What this task involves:
Read the data below. Every line holding the string "cation" must be copied.

Provided entries:

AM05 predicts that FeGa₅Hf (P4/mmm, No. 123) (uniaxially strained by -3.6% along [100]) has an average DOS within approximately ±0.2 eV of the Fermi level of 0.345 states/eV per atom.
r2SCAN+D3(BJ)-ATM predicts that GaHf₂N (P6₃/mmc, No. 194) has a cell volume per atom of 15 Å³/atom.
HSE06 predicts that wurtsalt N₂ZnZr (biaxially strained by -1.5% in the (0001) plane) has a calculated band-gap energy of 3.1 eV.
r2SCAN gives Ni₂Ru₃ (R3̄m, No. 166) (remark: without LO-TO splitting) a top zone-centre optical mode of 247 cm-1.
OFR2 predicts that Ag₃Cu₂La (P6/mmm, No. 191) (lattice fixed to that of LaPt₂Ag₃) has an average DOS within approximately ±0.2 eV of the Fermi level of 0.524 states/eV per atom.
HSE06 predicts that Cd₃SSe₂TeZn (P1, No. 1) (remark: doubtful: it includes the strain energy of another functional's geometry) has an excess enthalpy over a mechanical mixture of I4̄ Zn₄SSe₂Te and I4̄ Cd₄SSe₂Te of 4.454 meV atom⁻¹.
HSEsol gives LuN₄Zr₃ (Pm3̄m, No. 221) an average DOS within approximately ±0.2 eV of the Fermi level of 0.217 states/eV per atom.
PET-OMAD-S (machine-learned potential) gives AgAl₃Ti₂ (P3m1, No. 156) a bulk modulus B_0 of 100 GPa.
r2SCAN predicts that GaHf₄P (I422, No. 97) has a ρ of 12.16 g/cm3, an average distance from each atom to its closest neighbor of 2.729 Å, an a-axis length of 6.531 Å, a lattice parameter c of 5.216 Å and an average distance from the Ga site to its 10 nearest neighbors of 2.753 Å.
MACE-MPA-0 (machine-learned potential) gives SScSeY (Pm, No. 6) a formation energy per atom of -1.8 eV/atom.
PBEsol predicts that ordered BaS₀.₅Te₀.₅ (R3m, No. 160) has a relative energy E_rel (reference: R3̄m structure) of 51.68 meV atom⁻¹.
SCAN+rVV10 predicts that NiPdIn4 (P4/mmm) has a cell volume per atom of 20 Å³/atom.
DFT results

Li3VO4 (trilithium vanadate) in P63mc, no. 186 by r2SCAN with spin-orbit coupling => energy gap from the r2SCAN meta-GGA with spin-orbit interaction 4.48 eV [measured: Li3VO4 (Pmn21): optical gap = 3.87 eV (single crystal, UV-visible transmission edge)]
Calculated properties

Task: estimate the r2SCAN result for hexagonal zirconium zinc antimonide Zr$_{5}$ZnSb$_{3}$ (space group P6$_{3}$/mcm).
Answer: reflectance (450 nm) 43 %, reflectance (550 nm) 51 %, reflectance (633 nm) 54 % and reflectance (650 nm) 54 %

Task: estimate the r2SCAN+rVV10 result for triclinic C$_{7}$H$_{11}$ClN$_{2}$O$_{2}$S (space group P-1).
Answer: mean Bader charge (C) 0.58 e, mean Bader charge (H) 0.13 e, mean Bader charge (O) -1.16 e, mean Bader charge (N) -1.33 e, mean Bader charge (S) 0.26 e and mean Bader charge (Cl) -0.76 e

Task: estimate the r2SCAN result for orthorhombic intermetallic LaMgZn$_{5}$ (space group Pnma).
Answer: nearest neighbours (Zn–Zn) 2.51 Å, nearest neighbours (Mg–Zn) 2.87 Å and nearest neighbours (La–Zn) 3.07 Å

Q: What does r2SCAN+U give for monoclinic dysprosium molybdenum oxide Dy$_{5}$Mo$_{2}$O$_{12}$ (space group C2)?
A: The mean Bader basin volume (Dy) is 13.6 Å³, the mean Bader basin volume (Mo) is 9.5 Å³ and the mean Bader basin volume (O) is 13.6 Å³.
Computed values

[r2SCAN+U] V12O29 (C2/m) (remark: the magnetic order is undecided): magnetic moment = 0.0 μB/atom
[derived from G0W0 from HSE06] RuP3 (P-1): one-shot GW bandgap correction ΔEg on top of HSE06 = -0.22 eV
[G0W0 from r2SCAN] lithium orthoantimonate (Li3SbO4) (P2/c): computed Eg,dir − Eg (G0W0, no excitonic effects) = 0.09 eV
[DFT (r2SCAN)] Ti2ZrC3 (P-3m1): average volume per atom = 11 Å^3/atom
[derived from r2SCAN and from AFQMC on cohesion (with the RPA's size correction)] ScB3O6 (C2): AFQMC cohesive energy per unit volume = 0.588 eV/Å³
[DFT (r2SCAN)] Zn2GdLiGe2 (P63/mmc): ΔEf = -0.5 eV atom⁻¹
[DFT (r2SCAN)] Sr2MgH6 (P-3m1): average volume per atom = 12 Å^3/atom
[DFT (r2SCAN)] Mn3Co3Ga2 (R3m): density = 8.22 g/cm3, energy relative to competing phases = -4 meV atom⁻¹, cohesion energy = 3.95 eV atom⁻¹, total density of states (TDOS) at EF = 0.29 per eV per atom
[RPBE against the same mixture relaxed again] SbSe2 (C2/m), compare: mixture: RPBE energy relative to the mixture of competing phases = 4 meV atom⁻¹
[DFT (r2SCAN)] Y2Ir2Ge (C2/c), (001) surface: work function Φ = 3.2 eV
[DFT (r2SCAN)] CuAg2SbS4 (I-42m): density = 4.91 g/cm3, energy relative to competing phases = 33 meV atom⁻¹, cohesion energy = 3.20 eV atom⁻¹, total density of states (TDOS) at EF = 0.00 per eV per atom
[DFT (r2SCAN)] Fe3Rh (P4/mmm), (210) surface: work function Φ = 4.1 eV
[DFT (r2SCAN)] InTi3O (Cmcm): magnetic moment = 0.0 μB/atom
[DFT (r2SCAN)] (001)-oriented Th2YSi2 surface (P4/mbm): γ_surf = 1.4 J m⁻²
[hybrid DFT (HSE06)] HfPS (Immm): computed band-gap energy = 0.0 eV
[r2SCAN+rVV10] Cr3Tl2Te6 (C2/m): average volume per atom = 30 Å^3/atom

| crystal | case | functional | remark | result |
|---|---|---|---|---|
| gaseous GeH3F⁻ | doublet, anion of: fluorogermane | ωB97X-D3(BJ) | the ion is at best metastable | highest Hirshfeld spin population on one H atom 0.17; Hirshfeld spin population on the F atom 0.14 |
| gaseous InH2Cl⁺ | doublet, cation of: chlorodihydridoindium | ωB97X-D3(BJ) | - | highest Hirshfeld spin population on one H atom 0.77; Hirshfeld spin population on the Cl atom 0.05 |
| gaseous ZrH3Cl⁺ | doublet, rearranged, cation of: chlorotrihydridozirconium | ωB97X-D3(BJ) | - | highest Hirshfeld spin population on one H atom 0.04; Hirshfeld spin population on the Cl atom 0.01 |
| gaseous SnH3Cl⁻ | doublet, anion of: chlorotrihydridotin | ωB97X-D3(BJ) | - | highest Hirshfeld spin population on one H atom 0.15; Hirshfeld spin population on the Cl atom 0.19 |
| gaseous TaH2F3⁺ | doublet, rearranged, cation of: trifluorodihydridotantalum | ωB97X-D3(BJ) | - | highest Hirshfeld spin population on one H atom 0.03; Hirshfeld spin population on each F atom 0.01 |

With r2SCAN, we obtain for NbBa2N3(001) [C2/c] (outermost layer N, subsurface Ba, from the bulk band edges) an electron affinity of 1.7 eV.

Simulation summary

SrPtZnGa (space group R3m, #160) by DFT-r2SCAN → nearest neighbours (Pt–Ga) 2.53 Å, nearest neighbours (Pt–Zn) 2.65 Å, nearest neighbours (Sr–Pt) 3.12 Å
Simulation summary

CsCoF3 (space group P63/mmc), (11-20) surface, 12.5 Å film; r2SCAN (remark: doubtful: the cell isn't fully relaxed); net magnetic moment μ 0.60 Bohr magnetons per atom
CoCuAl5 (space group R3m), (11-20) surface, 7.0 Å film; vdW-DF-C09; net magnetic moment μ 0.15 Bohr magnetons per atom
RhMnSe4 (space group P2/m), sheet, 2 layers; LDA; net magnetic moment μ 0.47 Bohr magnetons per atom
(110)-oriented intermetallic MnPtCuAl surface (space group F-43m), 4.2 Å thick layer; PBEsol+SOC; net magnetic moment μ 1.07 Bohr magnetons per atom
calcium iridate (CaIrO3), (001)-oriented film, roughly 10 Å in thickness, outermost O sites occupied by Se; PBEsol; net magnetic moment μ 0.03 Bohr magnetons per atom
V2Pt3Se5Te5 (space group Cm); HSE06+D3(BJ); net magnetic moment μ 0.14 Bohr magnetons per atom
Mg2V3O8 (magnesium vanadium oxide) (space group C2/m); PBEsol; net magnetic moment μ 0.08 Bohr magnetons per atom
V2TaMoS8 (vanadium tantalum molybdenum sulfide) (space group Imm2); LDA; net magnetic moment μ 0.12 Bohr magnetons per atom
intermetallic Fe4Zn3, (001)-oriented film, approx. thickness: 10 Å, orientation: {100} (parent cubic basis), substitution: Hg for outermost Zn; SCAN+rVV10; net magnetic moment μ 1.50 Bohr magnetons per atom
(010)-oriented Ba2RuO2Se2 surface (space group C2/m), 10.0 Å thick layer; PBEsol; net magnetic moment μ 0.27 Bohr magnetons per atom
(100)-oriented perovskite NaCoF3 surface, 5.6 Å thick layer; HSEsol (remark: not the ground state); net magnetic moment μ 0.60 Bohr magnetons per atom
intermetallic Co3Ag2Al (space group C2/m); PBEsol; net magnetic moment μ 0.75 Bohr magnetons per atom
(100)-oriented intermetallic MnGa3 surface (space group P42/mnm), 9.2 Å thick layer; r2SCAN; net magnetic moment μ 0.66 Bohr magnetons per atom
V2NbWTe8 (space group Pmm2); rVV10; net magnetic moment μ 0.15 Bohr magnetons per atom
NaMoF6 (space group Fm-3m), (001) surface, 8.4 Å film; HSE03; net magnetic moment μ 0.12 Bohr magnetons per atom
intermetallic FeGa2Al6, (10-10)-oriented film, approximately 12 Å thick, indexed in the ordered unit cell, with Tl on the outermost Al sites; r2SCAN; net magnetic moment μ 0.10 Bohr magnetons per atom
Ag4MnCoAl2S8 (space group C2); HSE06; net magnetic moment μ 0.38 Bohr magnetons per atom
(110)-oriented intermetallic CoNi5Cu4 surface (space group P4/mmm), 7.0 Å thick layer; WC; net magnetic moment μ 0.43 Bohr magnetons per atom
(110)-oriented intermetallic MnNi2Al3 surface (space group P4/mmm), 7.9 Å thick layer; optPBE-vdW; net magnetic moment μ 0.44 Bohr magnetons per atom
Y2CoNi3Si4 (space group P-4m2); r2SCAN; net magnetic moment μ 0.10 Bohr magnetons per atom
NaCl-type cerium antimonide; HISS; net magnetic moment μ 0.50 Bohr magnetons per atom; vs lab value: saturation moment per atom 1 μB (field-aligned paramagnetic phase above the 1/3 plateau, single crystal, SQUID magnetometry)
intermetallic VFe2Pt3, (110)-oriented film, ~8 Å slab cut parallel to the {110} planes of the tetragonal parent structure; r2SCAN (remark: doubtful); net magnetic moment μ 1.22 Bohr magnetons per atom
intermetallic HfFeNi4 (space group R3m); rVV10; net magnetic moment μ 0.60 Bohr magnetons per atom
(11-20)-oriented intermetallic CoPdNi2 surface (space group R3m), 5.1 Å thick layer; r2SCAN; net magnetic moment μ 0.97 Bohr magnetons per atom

Answer for this exercise:
| gaseous InH2Cl⁺ | doublet, cation of: chlorodihydridoindium | ωB97X-D3(BJ) | - | highest Hirshfeld spin population on one H atom 0.77; Hirshfeld spin population on the Cl atom 0.05 |
| gaseous ZrH3Cl⁺ | doublet, rearranged, cation of: chlorotrihydridozirconium | ωB97X-D3(BJ) | - | highest Hirshfeld spin population on one H atom 0.04; Hirshfeld spin population on the Cl atom 0.01 |
| gaseous TaH2F3⁺ | doublet, rearranged, cation of: trifluorodihydridotantalum | ωB97X-D3(BJ) | - | highest Hirshfeld spin population on one H atom 0.03; Hirshfeld spin population on each F atom 0.01 |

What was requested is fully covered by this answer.